Some 400 runners, including many from the Navajo and Hopi reservations, took part in the 10K, 5K or 2K fun run at the 34th annual event, sponsored by Native Americans for Community Action. Participants were exhorted by eventual fourth-place 10K finisher Caroline Sekaquaptewa at the start line to run happy; run with prayer in your heart.
That feeling of gratitude pervaded the race, as runners streamed up the mesa from Thorpe Park.
"I love this race and this community and how they appreciate life," said McGee, whose time of 41:18 was more than 3 1/2 minutes ahead of runner-up Stephanie Hunt and the fastest women's time since Kristina Vegh clocked a 39:27 in 2012.
McGee, who coaches for McMillan Racing and teaches online English for Hibbing Community College in her native Minnesota, invoked President Trump's pulling out of the Paris Climate Agreement when affirming the mindset of the Sacred Mountain run.
"We rely on our Native American people to protect the earth because we're not doing it," she said.
A collegiate runner at Montana State, McGee remembers being smitten with Flagstaff when they would compete here.
"We came down here and I thought, 'This place is paradise,'" she said, vowing to return here someday.
She did, to get her master's at Northern Arizona.
After competing for the racing team of Greg McMillan, who placed fourth Saturday, she eventually got her chance to return more permanently in 2015 when she became one of his coaches.
In the men's race, the notorious pace-pusher Gomez gave way to Masayesva for the first half of the race. Masayesva's hamstring slowed him on the downhill second half of the race and he faded to eighth. But he earned the champion's respect.
"This is one of my favorite courses of the series because of the tough uphill start," Gomez said. "I think it takes a lot of mental and physical grit to get through this course because there is no place to let up or relax. It was fun having someone to chase for a few miles there, and I respect and appreciate the effort Anthony put in those first few miles."
Masayesva, a Navajo-Hopi runner who competed for state champion Tuba City and national junior college champion Central Arizona College, received recognition during the awards ceremony with his brother Brian, who passed him to finish sixth.
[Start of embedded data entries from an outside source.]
# Surrogate-model predictions for known or invented materials (not simulated directly)

ML-r2SCAN shifted to the HSE06 gap run on CsBe3SbO6 (R-3c) finished: index of refraction for c-polarized light (589 nm) = 1.76
ML-r2SCAN shifted to the HSE06 gap run on CsK9Zn6I7F19 (Cc) finished: index of refraction for c-polarized light (589 nm) = 1.78
ML-r2SCAN+U+rVV10 shifted to the HSE06 gap run on ZrTiI6 (C2/m) finished: index of refraction for c-polarized light (589 nm) = 2.54
ML-r2SCAN shifted to the HSE06 gap run on KBa6YCd3W2O17 (P1) finished: index of refraction for c-polarized light (589 nm) = 2.09
ML-r2SCAN+rVV10 shifted to the HSE06 gap run on Rb3Na3MgBr8 (R-3m) finished: index of refraction for c-polarized light (589 nm) = 1.67
ML-r2SCAN+U shifted to the HSE06 gap run on La3Mn2B2Pb3W4O22 (Pnma) finished: index of refraction for c-polarized light (589 nm) = 2.24
ML-r2SCAN shifted to the HSE06 gap run on TlCl2 (I4/mmm) finished: index of refraction for c-polarized light (589 nm) = 2.19
ML-r2SCAN shifted to the HSE06 gap run on Mg3Ag3Ir3Pb2S13 (Pc) finished: index of refraction for c-polarized light (589 nm) = 3.49
ML-r2SCAN+rVV10 shifted to the HSE06 gap run on Li2FrScCl6 (R-3) finished: index of refraction for c-polarized light (589 nm) = 1.70
ML-r2SCAN+U shifted to the HSE06 gap run on RbInNpCl6 (P42nm) finished: index of refraction for c-polarized light (589 nm) = 1.88
ML-r2SCAN shifted to the HSE06 gap run on CsThMo2O8Cl (P4/nmm) finished: index of refraction for c-polarized light (589 nm) = 1.94
ML-r2SCAN+rVV10 shifted to the HSE06 gap run on IBr7 (Aea2) finished: index of refraction for c-polarized light (589 nm) = 3.01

The importance of twins in native culture was acknowledged as a "blessing."
Anthony, who was the 5K winner last year, pointed out that the Hero Twins in Navajo culture destroyed the monsters in the Navajo creation story.
"The uphill really causes you to push yourself," he said. "And I like the cultural aspect to it. There were lots of native people and seeing distant relatives, clan-wise. At the end of the day, (the event) is about a bigger purpose than ourselves."
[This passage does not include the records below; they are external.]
## Sm$_5$Hf$_2$Sn$_3$F$_{35}$ [No. 14]
ML-r2SCAN+SOC results
CB spin splitting: 0 meV

## C14H22N2NiO4Se4 [P-1]
ML-r2SCAN+SOC results
CB spin splitting: 0 meV

## Rb$_3$V$_5$O$_{14}$ [No. 157]
ML-r2SCAN+SOC results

Anthony plans to run the Big Brother Big Sister Half Marathon, and some of that course is the same as the Sacred Mountain run.
"Hopefully, I'll take some of this experience and apply it there," he said.
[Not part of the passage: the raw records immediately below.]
Mg<sub>2</sub>V<sub>6</sub>In<sub>2</sub>SbIr<sub>3</sub> (space group P4mm)
functional: ML-DFT (r2SCAN)
reflectance (dip in reflectance): 51.6 %

Si3C2Bi (space group P63/mmc)
functional: ML-DFT (r2SCAN)
reflectance (dip in reflectance): 33.6 %

CaPdAl<sub>11</sub> (space group Cmmm)
functional: ML-DFT (r2SCAN)
reflectance (dip in reflectance): 74.7 %

TaVFeRu (space group P4mm)
functional: ML-DFT (r2SCAN)
reflectance (dip in reflectance): 53.3 %

BaCaAl<sub>4</sub>Ir<sub>6</sub> (space group R3)
functional: ML-DFT (r2SCAN)
reflectance (dip in reflectance): 45.8 %

ScOs<sub>2</sub>Sn<sub>2</sub> (space group Pmmn)
functional: ML-DFT (r2SCAN)
reflectance (dip in reflectance): 39.9 %

Y<sub>2</sub>CrAuC (space group P4/mmm)
functional: ML-DFT (r2SCAN)
reflectance (dip in reflectance): 38.7 %

Y<sub>5</sub>Cu<sub>4</sub>Ag (space group P4/mmm)
functional: ML-DFT (r2SCAN)
reflectance (dip in reflectance): 29.5 %

Si<sub>4</sub>Pd<sub>4</sub>PtRh<sub>7</sub> (space group P4mm)
functional: ML-DFT (r2SCAN)
reflectance (dip in reflectance): 53.0 %

Ti3PdO (space group I4/mcm)
functional: ML-DFT (r2SCAN)
reflectance (dip in reflectance): 47.3 %

V<sub>4</sub>Fe<sub>3</sub>Sn (space group P4/mmm)
functional: ML-DFT (r2SCAN)
reflectance (dip in reflectance): 50.0 %

Zr<sub>6</sub>SnGe<sub>2</sub>Te<sub>3</sub> (space group C2/m)
functional: ML-DFT (r2SCAN)
reflectance (dip in reflectance): 39.0 %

The twins have run and lived together their whole lives, but this fall, Brian will attend Bacone (Okla.) College, while Anthony will go to NAU. The two joked about life as twins.
"Life's a competition," Brian said. "Everything's a competition."
Marj Haas, in the 70-and-older division, was the final 10K finisher. In this race, the final finisher is praised as the person who was able to have the longest prayer.